◆ **Directions**
Transcribe, without alteration, the line that includes "Ir 7.38 2.566 10.727" and each line after it until the records end, omitting all that precede it.
------------------------------------------------------------------------
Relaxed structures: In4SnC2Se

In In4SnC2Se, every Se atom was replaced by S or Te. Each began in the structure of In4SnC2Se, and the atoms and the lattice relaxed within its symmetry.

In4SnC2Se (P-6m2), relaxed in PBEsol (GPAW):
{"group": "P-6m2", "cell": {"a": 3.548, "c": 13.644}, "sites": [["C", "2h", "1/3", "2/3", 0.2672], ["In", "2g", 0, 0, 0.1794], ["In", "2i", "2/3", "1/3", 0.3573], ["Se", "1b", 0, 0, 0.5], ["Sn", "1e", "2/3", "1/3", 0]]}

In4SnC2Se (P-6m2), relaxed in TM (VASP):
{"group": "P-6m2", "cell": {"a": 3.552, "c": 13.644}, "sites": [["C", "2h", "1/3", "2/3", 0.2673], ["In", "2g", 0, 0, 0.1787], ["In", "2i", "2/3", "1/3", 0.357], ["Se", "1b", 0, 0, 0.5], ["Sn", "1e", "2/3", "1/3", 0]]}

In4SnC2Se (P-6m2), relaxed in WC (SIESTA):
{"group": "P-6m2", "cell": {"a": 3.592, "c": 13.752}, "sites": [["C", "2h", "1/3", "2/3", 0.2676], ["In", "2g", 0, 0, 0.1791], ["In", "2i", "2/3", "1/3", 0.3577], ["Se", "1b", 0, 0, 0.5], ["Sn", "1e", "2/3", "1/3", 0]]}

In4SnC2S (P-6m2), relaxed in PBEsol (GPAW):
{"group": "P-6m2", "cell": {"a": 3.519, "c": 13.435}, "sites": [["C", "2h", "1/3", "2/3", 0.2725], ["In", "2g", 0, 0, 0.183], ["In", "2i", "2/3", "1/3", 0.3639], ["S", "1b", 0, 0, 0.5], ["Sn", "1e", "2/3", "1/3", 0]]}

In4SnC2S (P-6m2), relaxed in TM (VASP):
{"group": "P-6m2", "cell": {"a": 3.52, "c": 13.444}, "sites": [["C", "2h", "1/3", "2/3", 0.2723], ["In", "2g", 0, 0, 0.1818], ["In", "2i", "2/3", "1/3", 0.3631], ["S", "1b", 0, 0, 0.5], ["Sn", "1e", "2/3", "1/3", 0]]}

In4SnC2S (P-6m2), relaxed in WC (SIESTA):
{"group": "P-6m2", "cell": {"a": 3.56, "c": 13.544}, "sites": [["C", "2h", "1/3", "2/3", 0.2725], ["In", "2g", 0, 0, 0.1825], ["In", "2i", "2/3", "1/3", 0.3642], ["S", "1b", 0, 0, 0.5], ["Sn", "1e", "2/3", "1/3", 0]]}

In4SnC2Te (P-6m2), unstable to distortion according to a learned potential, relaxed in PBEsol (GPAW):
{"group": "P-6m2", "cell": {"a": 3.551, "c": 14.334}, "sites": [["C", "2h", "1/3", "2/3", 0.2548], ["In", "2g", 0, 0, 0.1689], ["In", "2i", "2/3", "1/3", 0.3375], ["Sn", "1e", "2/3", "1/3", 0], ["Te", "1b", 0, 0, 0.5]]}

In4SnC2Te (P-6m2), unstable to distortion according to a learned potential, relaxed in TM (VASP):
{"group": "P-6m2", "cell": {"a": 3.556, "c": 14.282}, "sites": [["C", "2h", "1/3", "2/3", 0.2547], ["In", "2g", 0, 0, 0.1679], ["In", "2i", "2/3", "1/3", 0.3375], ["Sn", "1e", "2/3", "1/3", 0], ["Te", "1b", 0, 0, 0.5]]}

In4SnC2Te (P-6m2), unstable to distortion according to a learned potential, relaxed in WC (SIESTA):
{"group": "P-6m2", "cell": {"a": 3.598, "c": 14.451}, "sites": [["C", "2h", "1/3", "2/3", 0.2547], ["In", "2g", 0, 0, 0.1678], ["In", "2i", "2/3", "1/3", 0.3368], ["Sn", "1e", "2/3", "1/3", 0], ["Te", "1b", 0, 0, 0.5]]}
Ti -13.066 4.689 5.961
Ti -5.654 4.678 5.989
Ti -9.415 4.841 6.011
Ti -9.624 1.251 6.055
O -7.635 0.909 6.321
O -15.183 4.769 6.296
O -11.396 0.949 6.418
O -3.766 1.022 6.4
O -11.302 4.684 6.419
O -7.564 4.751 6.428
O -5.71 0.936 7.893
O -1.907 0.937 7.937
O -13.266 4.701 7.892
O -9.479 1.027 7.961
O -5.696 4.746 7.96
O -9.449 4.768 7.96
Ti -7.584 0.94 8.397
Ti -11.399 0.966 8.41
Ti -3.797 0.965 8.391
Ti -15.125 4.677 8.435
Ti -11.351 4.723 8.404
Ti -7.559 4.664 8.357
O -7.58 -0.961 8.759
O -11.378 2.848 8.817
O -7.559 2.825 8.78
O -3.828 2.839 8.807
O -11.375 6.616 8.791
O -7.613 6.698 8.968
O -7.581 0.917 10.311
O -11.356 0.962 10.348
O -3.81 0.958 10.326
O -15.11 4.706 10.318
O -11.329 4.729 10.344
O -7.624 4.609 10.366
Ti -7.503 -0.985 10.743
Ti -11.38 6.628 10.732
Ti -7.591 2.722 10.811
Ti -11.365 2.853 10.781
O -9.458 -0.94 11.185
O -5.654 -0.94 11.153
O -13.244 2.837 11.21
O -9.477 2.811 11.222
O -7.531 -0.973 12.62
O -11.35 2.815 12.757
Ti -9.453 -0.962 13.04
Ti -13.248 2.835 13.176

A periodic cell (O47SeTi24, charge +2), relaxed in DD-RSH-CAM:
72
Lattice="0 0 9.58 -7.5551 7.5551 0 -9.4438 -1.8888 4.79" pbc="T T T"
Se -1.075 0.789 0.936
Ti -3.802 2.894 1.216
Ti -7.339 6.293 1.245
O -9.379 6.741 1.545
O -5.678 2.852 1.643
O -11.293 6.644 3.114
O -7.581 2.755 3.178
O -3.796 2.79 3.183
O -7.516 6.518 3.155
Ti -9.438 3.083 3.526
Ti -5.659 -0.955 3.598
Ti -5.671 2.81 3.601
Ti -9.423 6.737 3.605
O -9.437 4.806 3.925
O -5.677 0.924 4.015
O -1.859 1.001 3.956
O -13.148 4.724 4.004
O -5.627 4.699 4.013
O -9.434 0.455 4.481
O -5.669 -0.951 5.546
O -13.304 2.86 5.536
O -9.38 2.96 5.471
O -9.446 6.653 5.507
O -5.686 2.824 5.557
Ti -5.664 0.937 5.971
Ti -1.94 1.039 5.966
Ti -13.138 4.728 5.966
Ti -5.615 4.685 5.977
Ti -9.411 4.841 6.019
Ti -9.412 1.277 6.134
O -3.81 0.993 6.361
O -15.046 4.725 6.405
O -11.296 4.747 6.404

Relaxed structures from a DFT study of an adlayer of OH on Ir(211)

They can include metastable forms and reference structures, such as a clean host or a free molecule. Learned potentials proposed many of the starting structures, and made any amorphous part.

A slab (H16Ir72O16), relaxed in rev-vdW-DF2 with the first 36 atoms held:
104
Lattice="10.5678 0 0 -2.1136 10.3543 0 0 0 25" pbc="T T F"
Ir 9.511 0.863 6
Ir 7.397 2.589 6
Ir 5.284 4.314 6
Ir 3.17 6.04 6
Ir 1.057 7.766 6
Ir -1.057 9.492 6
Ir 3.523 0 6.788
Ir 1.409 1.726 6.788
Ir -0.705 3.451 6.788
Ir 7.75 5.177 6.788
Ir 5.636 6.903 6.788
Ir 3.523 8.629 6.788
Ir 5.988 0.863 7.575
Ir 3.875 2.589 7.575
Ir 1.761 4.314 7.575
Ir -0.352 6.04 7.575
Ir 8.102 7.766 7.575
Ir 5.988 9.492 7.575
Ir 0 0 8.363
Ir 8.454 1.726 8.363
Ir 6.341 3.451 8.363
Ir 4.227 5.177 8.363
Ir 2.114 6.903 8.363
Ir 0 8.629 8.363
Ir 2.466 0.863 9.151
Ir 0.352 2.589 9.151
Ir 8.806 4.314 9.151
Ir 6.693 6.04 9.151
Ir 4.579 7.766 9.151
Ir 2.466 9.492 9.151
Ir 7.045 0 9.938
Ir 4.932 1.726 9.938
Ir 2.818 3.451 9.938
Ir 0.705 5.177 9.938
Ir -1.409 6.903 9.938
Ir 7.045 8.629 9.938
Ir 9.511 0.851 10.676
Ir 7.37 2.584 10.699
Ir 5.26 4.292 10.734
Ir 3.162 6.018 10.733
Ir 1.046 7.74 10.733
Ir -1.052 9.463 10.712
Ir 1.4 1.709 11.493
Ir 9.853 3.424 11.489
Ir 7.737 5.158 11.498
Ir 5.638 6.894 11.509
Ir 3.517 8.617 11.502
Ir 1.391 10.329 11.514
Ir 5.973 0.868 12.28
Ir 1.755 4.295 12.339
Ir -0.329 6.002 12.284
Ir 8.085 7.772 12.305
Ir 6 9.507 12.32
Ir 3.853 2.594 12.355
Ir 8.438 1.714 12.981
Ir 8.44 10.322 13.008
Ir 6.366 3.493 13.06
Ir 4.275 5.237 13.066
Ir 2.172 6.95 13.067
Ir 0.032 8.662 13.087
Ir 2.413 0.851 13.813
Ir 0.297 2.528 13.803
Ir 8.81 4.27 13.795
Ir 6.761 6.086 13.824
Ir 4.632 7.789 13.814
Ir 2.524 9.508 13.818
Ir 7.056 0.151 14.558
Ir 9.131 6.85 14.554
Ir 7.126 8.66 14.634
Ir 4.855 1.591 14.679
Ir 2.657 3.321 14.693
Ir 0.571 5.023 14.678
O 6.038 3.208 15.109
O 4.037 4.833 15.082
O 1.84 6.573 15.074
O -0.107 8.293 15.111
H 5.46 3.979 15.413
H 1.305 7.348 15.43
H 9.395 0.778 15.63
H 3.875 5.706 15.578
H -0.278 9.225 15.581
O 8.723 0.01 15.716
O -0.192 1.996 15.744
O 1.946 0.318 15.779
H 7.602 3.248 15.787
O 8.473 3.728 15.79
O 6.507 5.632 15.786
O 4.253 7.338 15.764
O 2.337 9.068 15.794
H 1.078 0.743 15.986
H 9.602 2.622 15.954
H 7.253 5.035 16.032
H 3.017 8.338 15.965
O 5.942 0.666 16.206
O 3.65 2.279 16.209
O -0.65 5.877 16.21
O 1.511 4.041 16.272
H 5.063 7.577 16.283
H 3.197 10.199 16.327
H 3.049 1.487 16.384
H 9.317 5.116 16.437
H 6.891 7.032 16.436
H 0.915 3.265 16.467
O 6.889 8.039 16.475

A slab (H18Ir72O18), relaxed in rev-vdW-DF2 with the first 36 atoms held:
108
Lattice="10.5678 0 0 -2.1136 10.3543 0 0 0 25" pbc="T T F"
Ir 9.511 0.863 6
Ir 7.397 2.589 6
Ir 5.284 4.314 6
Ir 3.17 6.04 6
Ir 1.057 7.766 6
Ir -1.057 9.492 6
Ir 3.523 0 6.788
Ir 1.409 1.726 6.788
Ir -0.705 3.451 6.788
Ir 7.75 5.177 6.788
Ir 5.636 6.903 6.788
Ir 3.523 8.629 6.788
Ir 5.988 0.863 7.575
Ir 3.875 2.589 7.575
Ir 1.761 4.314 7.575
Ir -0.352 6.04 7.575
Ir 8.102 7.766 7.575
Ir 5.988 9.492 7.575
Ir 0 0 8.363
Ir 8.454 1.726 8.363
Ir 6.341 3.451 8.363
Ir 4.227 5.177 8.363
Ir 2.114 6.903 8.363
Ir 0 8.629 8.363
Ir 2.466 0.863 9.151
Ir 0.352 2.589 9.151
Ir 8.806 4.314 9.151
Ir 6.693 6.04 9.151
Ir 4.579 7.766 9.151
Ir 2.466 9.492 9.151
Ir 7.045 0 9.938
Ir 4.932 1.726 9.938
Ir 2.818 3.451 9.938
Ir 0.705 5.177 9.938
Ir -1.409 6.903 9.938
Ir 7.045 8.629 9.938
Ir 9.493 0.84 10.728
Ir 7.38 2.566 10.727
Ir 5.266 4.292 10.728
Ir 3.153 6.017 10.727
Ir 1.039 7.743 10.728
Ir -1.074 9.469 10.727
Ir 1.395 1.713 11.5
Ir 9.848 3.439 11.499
------------------------------------------------------------------------
◆ **Solution for this task**
Ir 7.38 2.566 10.727
Ir 5.266 4.292 10.728
Ir 3.153 6.017 10.727
Ir 1.039 7.743 10.728
Ir -1.074 9.469 10.727
Ir 1.395 1.713 11.5
Ir 9.848 3.439 11.499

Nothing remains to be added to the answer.